Pandorum is directed by Christian Alvart, but more disturbing than that; Pandorum is a new film from producer Paul W.S. Anderson. Though to be fair, I actually quite liked Event Horizon, and Death Race was more fun than I'd anticipated. Perhaps it’s time to give Pandorum another chance on DVD, but then again; perhaps I should stop listening to the voices in my head. Your enjoyment of Pandorum can be assessed by answering the following question, don’t worry; it’s not going to turn into a test or anything. Do you like your horror tinged with sci-fi, or your sci-fi masked by horror? There are aspects of Pandorum that work really well, and as you may have already attained, there are elements that fall flat on their collective arses.

Horror fans have certainly seen it all before, or in the case of Pandorum, not seen much at all. Christian Alvart disguises the poor visual effects with blankets of darkness, with too much of the movie hidden beneath clouds of incomprehensible bleakness. Not only that, he successfully extracts any hope of suspense with the aid of jittery camerawork and fast editing. It’s no wonder the cast members are going insane, I get a headache just thinking about it. The creature effects (yes, there are creatures) are poor throughout, coming on like a made for TV version of Brit horror The Descent. Tension is seen fleeing towards the nearest escape pod, and only fans of the Resident Evil franchise will get a kick out of the predictable scares and deafening noises that punctuate the deathly calm.

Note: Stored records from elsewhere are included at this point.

Estimates, from a fitted model

Columns: ML-estimated heat of formation [eV per atom]; ML-estimated Young's modulus [GPa]
Mg₅Si₃, -0.21 107
BrCa₂N, -1.65 101
Fm-3m BiCu₃, 0.07 90
P2₁/c MnO₄Pb, -1.42 176
BaGeTe₈Y₄, -1.45 58
Zn₂.₇₃Al₀.₀₄₅Ga₀.₁₃₅N₂, -0.20 163
BaIrO₄, -1.63 60
NbBiCl8, -1.20 19.9
NOs₂, 0.20 368
Cs₂F₂₆P₂Pd₃Sr₄, -3.03 38.8
I4/mmm Ag₂Te₂Tl, -0.15 27.9
Br₂Pt, -0.32 22.6
Li₃O₃Pr, -2.70 148
P6₃/mmc CLiP₂, -0.01 32.3
Al₃GaNb₂, -0.43 240
Rb2Si4O9, -2.99 135
Ge₀.₂₄Sn₀.₇₆O₂, -1.97 269
Au₅La, -0.42 74
HfO, -2.80 314
GaH₄Li, -0.14 18.3
Cs₃P, -0.39 13.6
Br₂S, -0.16 14.5
As₂BaLi₆O₉, -2.32 97
O₁₇Ta₉, -2.82 273
Zn₂₂Zr₃, -0.26 152
Si2Rh, -0.50 135
CeN₂Ni, -1.07 213
SZn₄, -0.27 82
Er2IO2, -3.15 82
P4₂/ncm IMn, -0.49 27.2
KCdClO, -1.68 54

Estimates, from a fitted model

Columns: ML-estimated Debye temperature [K]; ML-estimated total thermal conductivity [W m⁻¹ K⁻¹]; ML-estimated melting point T_m [kelvin]; ML-estimated bulk modulus [GPa]
CeGaIr | 197 2.4 1600 114
SrCu2As1.8Sb0.2 | 238 13 1300 64
Ba2Y(NaO2)4 | 360 1.4 1400 64
niobium tantalum platinum phosphide (Nb4Ta4PtP) | 314 11 2400 237
ZnB2Ni | 582 36 1300 180
Lu1.2Gd1.8TaO7 | 413 1.1 2400 149
lithium cesium iodide (Li0.25Cs0.75I) | 123 0.57 800 12.9
Ba-Sr-Pb compound Ba0.7Sr0.3Pb3 | 129 11 990 34.3
La-Al-Cu compound LaAl2Cu [Cmcm, #63] | 356 22 1400 75
Nb-Hf compound Nb0.95Hf0.05 | 262 31 2500 171
Al-Au-Dy-Fe compound Al1.01Au0.495Dy0.0495Fe0.4455 | 342 9 1400 144
thulium nickel arsenide (TmNiAs2) | 275 11 1500 103
Mo0.2439P0.5691Zr0.034Ge2 [P6/mmm] | 396 7.4 1100 97
ReSi3Sn4 | 272 12 990 82
Ta5Ti2Al | 274 13 2100 166
erbium samarium copper oxide (Er0.02Sm1.98CuO4) | 391 4.5 2000 142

Values estimated by a neural network for known or invented materials:

formula & symmetry & case & functional & result \\
\hline
zirconium vanadium silicide (ZrVSi) & P4/nmm, no. 129 & (001)-oriented surface & ML-BEEF-vdW, on RPBE's structures & ΔE_CO* (BEEF-vdW) -1.96 eV \\
solid solution of nitrogen in aluminum at a temperature of 400 K & - & - & ML-r2SCAN & GB segregation free energy -0.41 eV \\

Properties predicted by machine learning (not calculations):

- FrCuZnF6 (P-31c): ML-r²SCAN shifted to the HSE06 gap constringence 18
- C7H3ClN4 (P21/c): ML-r²SCAN+rVV10 shifted to the HSE06 gap constringence 16
- NaK₅Br₆ (C2/m): ML-r²SCAN shifted to the HSE06 gap+SOC constringence 38
- Hg₂CuSrF₈ (P1̄): ML-r²SCAN shifted to the HSE06 gap constringence 46
- Li2BiTaO6 (R-3): ML-r²SCAN+rVV10 shifted to the HSE06 gap constringence 13
- Li₄HF₃ (Pm3̄m): ML-r²SCAN shifted to the HSE06 gap constringence 59
- Ga₂LiKCs₄F₁₂ (R3̄m): ML-r²SCAN+U shifted to the HSE06 gap constringence 96
- Bi₃Ca₄F₁₇ (P1): ML-r²SCAN shifted to the HSE06 gap constringence 52
- C₁₅H₁₃IN₂OS (P1̄): ML-r²SCAN+rVV10 shifted to the HSE06 gap constringence 14
- C₁₂H₈Cl₂N₂O₂Os (Pc): ML-r²SCAN+rVV10 shifted to the HSE06 gap constringence 12
- B₉H₁₁NO₆S (P1̄): ML-r²SCAN+rVV10 shifted to the HSE06 gap constringence 37
- CaNaKI₂F₂ (R3): ML-r²SCAN shifted to the HSE06 gap constringence 30
- NASICON-type NaTi₂As₃O₁₂: ML-r²SCAN with independent particles and HSE06's gap constringence 25
- Nb₄Ti₄YLa₃O₂₄ (I4̄): ML-r²SCAN shifted to the HSE06 gap constringence 24
- MoRa₂O₅ (C2/m): ML-r²SCAN shifted to the HSE06 gap constringence 27
- LuCaF₅ (C2/c): ML-r²SCAN shifted to the HSE06 gap+SOC constringence 97
- Hg3S2Cl2 (I213): ML-r²SCAN+rVV10 shifted to the HSE06 gap constringence 16
- Hf₃H₆K₂N₁₀O₄ (Cmc2₁): ML-r²SCAN+rVV10 shifted to the HSE06 gap constringence 28
- Ta₃LuS₉ (C2/m): ML-r²SCAN shifted to the HSE06 gap constringence 7
- Mo₇K₂O₂₂ (C2/c): ML-r²SCAN shifted to the HSE06 gap constringence 19
- Sc₂CaO₄ (Fd3̄m): ML-r²SCAN+U shifted to the HSE06 gap constringence 40
- K₃CO₃F (R3̄c): ML-r²SCAN shifted to the HSE06 gap constringence 70
- Sc₂BaGeF₁₂ (Cmm2): ML-r²SCAN shifted to the HSE06 gap constringence 91
- Mo₂Cr₃O₁₂ (Pbcn): ML-r²SCAN shifted to the HSE06 gap constringence 9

Estimates, from a fitted model

ML-estimated energy gap [eV]
RbSc(SO3)2: 5.47
Ag0.72Cu2.28PS4: 2.42
Cs2.9Na0.1Bi (#225): 0.54
Sr10Cd3Pt2N10: 0.89
AgInHfS4: 1.67
Ga0.95B0.05N: 3.40
Sr2MnW2S10: 1.88
RbWCl6: 1.48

{"compound": "tetragonal Sr-Sc-Ni compound SrSc4Ni5", "space_group": "P4/mmm", "method": "ML-r2SCAN", "ΔH_f [eV atom⁻¹]": -0.35}
{"compound": "triclinic K3GeBS5", "space_group": "P-1", "system": "one potassium and one germanium atom with their lattice sites swapped, charge: 0", "method": "ML-r2SCAN+rVV10", "site-exchange energy for two neighboring atoms [eV]": 3.08}
{"compound": "monoclinic Zn2CdSiSe2S2", "space_group": "C2", "method": "ML-HSE06 with spin-orbit coupling where it matters, averaged at 300 K, over all directions", "average hole effective mass (HSE06) [m₀]": 0.66}
{"compound": "monolayer TiS3 in contact with NiSi2(110)", "method": "ML-r2SCAN+rVV10 with HSE06 band edges", "remark": "this method failed a lab check", "φ_Bn [eV]": 0.23}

{"compound": "CdZr", "space_group": "Cmcm", "method": "ML-r2SCAN meta-GGA", "predicted VBM–CBM gap [eV]": 0.00}
{"compound": "WZr₈Hf₇O₃₂", "space_group": "I-42m", "method": "ML-HSE06 hybrid DFT", "predicted VBM–CBM gap [eV]": 2.81}
{"compound": "ZnSrO₂", "space_group": "P4₂/mmc", "method": "ML-r2SCAN+U", "modulus of rigidity (G) [GPa]": 44.4}
{"compound": "Lu₄Li₄Rb₂O₉", "space_group": "C2/m", "method": "ML-HSE06 hybrid DFT", "remark": "without LO-TO splitting", "highest Γ-point phonon frequency [cm⁻¹]": 686}
{"compound": "LuF₃", "space_group": "Pm-3m", "method": "ML-r2SCAN meta-GGA", "hole effective mass m_p* [m₀]": 2.88}
{"compound": "V₂AgF₁₂", "space_group": "P-1", "method": "ML-r2SCAN+rVV10", "remark": "without LO-TO splitting", "highest Γ-point phonon frequency [cm⁻¹]": 774}
{"compound": "monolayer h-BN on HfN(100)", "method": "ML-r2SCAN+rVV10", "energy per unit area to separate the interface into unrelaxed slabs [J/m²]": 0.54}
{"compound": "(170)-oriented Mg₂BaSi₂O₇ surface", "space_group": "Cmcm", "method": "ML-r2SCAN meta-GGA", "surface energy γ [J/m²]": 1.04}
{"compound": "NaTe₂", "space_group": "I4/mmm", "method": "ML-r2SCAN+rVV10", "ΔH_f [eV/atom]": -0.47}
{"compound": "Pd₉Mg₂Zr", "space_group": "P4/mmm", "method": "ML-r2SCAN meta-GGA", "Drude plasma frequency [eV]": 4.19}
{"compound": "Ti5Rh4Ge10", "space_group": "Pnnn", "method": "ML-DFT (PBEsol)", "electron-phonon resistivity at 300 K [μΩ cm]": 128}
{"compound": "CdZn₃Rb₈K₈P₈", "space_group": "I-4m2", "method": "ML-r2SCAN+rVV10", "ΔH_f [eV/atom]": -0.46}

Estimates, from a fitted model

# ML-estimated band gap [eV]; ML-estimated formation enthalpy [eV/atom]; ML-estimated room-temperature thermal conductivity [W/m·K]; ML-estimated Debye temperature [kelvins]
Ba₂ZnCu₂(SeO)₂ 2.17, -1.65, 1.51, 252
NaCr₂FeO₈ 1.54, -1.76, 3.02, 376
Cd₀.₁₁In₀.₈₉Sb₀.₈O₀.₂ 0.34, -0.34, 1.68, 183
P₄Ir 0.50, -0.64, 25.9, 483
AlSbCSe₂ 1.67, -0.23, 2.10, 204
SrYGaO₄ (No. 139) 5.06, -3.18, 3.29, 502
BaIrCuS₃ 1.06, -1.07, 1.01, 238
SrPd(BrO₃)₄ 2.23, -0.46, 1.55, 232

Thankfully, the sci-fi angle is a whole lot more pleasurable, hardly groundbreaking, but there are signs of a good movie hidden beneath the terrifying exterior. The initial set up is promising, only to be squandered by the traditional horror fare that follows. Running around in dark corridors, being chased by demonic beasties with a taste for flesh, we’ve seen it all a thousand times before. Scratch beneath the surface and there’s an intelligent movie waiting to be found, hand it to Paul W.S. Anderson and you get what you pay for. The ending is actually rather affecting, which makes it all the more disappointing that we have to wade through ninety minutes of mindless action just to get there.  Themes of isolation, paranoia and fear lack the edge required to drive the movie forward.

Performances are as strong as you might expect, as long as your expectations aren’t too high. I’ve always been a fan of Dennis Quaid, because even when he’s bad he’s somehow bewitching. But then again, maybe that’s just me. I laughed my ass off through G.I. Joe. Having said that, I was laughing my ass off anyway. I always find Ben Foster enticing; he certainly stands out in films like Alpha Dog and Hostage. Ben isn't your typical choice of leads, but that shouldn't be considered a criticism, Foster’s turn is one of the few pleasant surprises this film has to offer. That and the appearance of relative newcomer Antje Traue, they certainly make for an outstanding pair.

Pandorum is not quite the cinematic beasty critics would have you believe. If you’re hoping for a new breed of terror, maybe you should take cover, Pandorum suffers from the same terrifying flaws as the vast majority of Hollywood horror movies made today. Fortunately, hidden beneath the surface, is an intriguing sci-fi concept that will hold your attention up until the enjoyable low-key ending. If it’s solid sci-fi shenanigans mixed with over familiar horror convention you’re after, Pandorum is a mixed bag of delight and disaster waiting to be torn apart. AW 

1 comment:

  1. Yeah, I have some mix feelings on this as it lacked in the horror category. However it made up in the mystery and science fiction category, with decent acting and characterization.